**Task to complete**
According to the blog post on feed liability below, in which country did a court hold a site responsible for someone else's RSS feed content?
Document extract START
Sunday, 20 April 2008

Other people's feeds, YOUR liability risk; and linking risks






If you show content from other sites' feeds in the body or sidebar of your blog or website, you could get sued for their content, at least in France. A recent case there is, it seems, the first ever instance in the world of a court holding a site responsible for someone else's RSS feed content.

This is a seriously bad development in my view. Lots of people display content from other sites' RSS feeds on their own web sites, for interest or for convenience, or because they think it's helpful for their readers, and of course that content will automatically be updated as the feed updates. It's dead simple to do this, e.g. see below where I show BBC News content by using RSS2JS and the BBC's feed URL, then pasting the resulting Javascript code into the body of my post (if you try this, in Blogger make sure you get rid of the new lines / carriage returns so that the code just follows on in a row; other tools to generate the script, in a more customisable way, include Feedo Style):


Blogger bloggers can, even more easily, display snippets from others' feeds in their sidebar etc using Layouts, Add a page element, and just pasting in the newsfeed URL - see e.g. this example blog with the BBC news feed contents in its sidebar.

People who do this know that their website or sidebar will just rotate through the latest content that's in the feed of the source website which they chose. (If you're new to news feeds, see my detailed practical introduction to feeds and how to publish and publicise your own feed.)
Document extract END
Data segment START
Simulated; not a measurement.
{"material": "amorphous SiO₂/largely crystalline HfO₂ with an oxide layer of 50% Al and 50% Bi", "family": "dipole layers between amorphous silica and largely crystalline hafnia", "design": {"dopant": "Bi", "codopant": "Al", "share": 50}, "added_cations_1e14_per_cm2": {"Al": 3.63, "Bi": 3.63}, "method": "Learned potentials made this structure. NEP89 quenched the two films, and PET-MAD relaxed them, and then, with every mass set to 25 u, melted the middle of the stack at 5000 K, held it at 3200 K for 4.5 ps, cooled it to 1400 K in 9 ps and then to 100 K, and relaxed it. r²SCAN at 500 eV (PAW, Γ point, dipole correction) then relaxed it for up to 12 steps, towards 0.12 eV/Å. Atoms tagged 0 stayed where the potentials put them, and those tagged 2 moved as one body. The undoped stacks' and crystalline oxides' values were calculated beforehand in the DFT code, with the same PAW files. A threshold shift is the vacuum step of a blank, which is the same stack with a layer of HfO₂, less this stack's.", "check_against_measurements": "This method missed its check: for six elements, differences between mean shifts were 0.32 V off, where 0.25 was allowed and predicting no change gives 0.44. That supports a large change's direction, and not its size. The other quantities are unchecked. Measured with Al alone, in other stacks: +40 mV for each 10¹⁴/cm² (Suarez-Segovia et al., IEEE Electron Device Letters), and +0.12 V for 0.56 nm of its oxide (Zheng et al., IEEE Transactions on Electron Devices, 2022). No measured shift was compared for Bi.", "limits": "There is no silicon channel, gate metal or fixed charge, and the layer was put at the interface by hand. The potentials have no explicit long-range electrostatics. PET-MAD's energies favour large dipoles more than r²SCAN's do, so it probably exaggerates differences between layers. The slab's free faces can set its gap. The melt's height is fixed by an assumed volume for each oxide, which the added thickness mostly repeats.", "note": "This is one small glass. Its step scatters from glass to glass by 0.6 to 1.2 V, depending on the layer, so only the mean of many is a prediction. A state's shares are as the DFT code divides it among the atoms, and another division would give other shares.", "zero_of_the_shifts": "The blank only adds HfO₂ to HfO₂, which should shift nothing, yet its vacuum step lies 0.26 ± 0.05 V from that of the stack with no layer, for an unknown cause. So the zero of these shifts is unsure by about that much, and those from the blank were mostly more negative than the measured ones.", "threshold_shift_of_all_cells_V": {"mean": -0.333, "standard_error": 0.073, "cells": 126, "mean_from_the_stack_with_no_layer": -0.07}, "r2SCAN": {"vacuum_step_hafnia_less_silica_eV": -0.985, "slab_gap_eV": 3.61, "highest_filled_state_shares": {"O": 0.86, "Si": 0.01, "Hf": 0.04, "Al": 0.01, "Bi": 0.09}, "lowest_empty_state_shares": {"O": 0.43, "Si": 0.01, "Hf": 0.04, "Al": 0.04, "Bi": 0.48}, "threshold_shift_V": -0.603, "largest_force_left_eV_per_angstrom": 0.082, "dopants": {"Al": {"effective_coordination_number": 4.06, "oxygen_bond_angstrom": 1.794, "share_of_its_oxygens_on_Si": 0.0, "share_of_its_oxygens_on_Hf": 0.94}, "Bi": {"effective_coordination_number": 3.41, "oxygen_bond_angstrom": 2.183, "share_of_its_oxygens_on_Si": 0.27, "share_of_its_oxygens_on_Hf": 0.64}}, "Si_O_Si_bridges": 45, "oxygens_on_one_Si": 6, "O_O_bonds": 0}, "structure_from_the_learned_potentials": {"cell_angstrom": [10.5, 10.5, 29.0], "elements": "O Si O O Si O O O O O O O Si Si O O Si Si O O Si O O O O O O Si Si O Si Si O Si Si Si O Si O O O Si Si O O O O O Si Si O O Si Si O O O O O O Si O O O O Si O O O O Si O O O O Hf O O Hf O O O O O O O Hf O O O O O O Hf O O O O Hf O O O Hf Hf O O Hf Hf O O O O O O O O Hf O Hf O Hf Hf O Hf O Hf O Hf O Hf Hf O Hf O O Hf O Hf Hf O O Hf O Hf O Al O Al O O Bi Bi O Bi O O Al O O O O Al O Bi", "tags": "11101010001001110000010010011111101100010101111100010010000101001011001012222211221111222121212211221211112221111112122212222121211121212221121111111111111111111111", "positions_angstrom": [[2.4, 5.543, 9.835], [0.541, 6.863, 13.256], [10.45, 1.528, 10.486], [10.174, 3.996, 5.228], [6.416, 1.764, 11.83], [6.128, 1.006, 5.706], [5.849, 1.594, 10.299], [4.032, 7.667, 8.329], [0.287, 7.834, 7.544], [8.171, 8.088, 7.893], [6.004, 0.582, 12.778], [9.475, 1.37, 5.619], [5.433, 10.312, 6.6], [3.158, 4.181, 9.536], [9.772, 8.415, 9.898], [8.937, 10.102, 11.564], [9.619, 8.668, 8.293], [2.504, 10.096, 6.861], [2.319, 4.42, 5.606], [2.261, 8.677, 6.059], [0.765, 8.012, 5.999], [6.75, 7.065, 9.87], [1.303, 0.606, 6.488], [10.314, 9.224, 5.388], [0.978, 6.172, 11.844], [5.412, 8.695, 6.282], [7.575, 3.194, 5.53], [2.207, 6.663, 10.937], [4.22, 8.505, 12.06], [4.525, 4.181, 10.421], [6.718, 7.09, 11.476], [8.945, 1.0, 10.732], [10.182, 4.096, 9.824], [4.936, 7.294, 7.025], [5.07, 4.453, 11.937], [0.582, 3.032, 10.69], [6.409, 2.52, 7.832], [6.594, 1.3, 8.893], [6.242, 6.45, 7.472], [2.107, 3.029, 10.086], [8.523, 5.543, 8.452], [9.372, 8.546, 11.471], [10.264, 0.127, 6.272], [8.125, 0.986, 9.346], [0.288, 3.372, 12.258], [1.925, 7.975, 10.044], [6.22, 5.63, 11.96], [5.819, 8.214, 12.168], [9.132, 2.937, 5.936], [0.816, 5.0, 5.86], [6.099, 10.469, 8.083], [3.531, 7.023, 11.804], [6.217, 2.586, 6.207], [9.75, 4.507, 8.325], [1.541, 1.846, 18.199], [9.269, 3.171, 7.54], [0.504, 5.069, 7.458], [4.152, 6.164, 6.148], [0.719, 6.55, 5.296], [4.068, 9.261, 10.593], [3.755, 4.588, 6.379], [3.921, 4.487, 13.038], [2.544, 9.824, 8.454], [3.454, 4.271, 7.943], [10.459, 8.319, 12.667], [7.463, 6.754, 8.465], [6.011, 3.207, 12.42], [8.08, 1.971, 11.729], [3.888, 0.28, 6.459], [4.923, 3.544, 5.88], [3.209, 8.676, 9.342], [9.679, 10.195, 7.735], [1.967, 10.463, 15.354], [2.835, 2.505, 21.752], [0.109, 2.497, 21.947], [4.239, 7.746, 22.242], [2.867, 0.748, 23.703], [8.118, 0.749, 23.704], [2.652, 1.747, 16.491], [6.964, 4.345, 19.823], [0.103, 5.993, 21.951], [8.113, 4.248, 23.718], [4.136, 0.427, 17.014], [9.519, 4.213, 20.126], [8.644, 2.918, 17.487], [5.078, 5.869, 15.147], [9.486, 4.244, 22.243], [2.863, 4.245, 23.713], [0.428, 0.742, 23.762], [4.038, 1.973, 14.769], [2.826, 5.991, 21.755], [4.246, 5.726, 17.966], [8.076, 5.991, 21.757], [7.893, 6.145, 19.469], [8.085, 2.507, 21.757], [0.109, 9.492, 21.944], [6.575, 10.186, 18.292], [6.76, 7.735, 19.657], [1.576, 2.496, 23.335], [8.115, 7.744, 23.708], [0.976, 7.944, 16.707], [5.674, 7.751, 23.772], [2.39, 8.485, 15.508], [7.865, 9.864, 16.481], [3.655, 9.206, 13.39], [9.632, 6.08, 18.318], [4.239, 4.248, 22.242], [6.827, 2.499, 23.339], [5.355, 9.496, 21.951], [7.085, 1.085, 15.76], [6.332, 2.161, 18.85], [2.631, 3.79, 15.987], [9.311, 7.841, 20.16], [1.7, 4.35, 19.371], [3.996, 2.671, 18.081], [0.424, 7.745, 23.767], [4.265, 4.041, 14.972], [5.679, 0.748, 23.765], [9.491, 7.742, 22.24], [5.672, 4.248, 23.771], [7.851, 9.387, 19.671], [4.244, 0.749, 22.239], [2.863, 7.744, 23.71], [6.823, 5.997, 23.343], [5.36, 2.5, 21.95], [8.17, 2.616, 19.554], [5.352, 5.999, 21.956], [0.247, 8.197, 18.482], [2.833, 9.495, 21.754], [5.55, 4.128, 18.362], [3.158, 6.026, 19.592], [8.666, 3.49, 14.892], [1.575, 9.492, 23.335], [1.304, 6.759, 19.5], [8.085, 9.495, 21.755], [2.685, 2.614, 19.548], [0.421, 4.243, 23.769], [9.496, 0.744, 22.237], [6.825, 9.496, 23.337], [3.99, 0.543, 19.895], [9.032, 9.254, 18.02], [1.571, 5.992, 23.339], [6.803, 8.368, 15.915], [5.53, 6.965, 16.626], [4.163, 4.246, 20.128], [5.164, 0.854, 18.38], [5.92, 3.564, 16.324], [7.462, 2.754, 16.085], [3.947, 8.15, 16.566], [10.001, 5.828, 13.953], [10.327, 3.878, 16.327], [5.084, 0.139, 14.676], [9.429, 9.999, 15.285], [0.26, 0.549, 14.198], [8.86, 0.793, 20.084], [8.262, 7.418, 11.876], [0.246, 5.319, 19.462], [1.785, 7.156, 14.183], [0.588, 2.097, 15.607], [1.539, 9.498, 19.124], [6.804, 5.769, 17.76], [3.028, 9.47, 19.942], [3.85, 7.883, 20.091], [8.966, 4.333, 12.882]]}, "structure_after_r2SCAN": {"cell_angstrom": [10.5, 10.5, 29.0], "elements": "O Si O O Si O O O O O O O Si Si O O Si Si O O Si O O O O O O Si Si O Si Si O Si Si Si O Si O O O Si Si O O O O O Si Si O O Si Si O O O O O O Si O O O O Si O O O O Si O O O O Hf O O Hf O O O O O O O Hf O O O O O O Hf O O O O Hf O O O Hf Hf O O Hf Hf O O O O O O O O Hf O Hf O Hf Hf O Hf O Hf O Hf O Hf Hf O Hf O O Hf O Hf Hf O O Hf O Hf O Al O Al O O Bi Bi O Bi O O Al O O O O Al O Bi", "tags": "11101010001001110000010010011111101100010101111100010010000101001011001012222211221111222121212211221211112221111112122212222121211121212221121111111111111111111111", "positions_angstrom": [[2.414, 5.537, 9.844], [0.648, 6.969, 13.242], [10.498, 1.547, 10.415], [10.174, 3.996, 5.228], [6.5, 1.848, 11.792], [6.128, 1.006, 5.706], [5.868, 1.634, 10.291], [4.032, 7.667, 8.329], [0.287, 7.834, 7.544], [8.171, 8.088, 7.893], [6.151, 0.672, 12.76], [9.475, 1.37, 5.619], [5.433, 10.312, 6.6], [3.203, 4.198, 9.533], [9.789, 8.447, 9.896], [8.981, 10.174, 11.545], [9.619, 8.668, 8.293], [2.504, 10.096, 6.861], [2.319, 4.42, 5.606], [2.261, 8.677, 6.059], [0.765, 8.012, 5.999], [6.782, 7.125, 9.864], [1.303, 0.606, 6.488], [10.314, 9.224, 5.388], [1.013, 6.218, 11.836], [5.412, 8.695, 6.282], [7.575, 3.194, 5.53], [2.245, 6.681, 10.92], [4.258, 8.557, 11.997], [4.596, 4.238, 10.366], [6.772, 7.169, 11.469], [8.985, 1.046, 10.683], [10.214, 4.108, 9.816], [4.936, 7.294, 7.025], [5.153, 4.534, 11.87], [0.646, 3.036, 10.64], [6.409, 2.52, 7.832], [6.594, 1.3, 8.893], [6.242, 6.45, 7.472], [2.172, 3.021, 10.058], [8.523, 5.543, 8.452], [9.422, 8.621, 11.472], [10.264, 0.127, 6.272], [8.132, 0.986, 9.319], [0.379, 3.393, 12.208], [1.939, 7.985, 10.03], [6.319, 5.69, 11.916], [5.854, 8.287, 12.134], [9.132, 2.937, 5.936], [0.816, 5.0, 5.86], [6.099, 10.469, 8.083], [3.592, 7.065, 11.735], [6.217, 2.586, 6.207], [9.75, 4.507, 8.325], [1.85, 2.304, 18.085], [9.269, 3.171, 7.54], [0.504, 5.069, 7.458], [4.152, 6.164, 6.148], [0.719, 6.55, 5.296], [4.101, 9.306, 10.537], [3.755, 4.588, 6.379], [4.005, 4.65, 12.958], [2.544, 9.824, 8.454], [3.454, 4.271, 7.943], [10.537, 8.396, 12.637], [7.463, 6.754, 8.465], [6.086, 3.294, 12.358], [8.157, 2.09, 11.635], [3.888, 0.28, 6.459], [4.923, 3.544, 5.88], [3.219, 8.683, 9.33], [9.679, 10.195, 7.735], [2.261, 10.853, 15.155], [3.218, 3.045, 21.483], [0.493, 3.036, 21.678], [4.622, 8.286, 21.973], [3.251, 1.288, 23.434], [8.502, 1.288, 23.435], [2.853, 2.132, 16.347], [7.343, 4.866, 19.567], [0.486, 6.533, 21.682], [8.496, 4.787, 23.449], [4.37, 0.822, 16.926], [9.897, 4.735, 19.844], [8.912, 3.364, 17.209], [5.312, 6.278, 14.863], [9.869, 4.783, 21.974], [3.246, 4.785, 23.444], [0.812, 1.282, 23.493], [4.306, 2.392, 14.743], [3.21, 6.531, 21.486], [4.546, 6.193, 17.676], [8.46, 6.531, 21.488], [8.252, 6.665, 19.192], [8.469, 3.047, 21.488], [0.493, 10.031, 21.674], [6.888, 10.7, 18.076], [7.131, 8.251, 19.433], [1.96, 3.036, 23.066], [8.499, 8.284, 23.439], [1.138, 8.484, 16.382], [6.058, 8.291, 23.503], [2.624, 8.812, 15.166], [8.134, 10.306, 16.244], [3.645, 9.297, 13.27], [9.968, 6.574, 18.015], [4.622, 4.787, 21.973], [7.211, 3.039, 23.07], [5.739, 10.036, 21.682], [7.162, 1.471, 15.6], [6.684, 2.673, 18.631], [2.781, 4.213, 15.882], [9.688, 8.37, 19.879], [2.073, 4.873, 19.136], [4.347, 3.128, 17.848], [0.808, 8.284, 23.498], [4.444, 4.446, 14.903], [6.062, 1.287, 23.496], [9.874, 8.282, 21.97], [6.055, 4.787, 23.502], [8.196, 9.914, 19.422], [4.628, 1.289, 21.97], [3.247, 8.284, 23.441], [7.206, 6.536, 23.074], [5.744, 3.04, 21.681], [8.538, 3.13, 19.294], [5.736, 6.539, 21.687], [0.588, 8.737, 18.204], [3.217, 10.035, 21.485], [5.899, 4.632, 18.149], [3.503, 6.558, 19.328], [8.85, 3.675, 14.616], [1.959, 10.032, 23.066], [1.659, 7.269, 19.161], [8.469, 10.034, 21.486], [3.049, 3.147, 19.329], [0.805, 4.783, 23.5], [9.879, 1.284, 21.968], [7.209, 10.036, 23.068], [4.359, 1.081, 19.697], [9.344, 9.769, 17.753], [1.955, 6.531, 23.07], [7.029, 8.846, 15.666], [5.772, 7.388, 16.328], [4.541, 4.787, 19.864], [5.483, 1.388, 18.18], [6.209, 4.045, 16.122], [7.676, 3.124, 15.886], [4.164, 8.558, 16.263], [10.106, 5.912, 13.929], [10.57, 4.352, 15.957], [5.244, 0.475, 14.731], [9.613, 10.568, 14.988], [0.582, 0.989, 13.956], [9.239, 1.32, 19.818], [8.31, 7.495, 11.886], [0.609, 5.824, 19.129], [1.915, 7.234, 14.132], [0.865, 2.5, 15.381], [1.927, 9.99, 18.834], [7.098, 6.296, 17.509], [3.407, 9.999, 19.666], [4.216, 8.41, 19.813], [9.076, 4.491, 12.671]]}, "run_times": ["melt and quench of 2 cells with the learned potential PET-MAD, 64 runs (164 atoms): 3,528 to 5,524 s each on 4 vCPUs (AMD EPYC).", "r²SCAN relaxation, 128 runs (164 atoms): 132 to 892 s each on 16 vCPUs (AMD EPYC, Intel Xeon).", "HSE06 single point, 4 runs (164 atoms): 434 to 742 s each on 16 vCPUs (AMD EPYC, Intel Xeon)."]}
Data segment END
**Output of the task**
The court was in France.